Shark Tank – How to fund a Startup; VC – Venture Capital

March 21, 2010

How to Raise Capital for a Startup?  Aquiring Funding.

Raising capital is no small task; in fact, it can be likened to the process of climbing a ladder. At each rung, you achieve new goals for your company and the height of your ascent represents the value of the business. Initial financing are often the first or second rungs.

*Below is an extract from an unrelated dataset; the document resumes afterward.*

DFT results

Within HISS, interstitial H near the GeO2/Ge(001) interface (0.8 Å from interface 1 in a-GeO2, bonded to 1 O for q = +1 and to 1 O for q = -1) (remark: one site in one model; includes a wider rearrangement of the stack; the H stays a proton, with its electrons on the stack's own atoms; the same calculation in HSE06 missed its lab check) is found to have a transition level above valence band of Ge (+1/-1) of 0.86 eV.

What happens when the stakes go up and you require additional capital?  That is the time to contact a Venture Capitalist. You’ve been rehearsing your pitch; startup story, PowerPoint presentation; you’re tired, but ready for anything. Then, the venture capitalist walks into the room. What then? Relax! The hard part is over; you have already arranged the meeting.  In other words, someone they know and trust referred you (often the best approach) or your idea has captured their attention on its own merit from an early communication. Now, you’ve got to fight to get to the top of their investment prospect lists.  Deliver a great startup story.  What happens once the story is over? It is imperative that the lines of communication stay open so that you can get to the top of that list. Keep the following points in mind.

Understand your business fully. This is obviously first and foremost. Not only should you be completely comfortable with your idea, you must know it inside and out, in terms of business. What is your value proposition to the customer? What is your target market and its expected growth? Be comfortable with your financial model–show that you’ve done your homework, because VCs will probe deeply. And, under no circumstances will you try to fake out an investor if he or she asks a tough question. If you become stumped, openly acknowledge that you need to look into it further. Whether or not they can sniff fakers out, they still probably prefer those who honestly recognize any gaps in their knowledge, and who will seek to rectify it, to those who act like they know it all, already.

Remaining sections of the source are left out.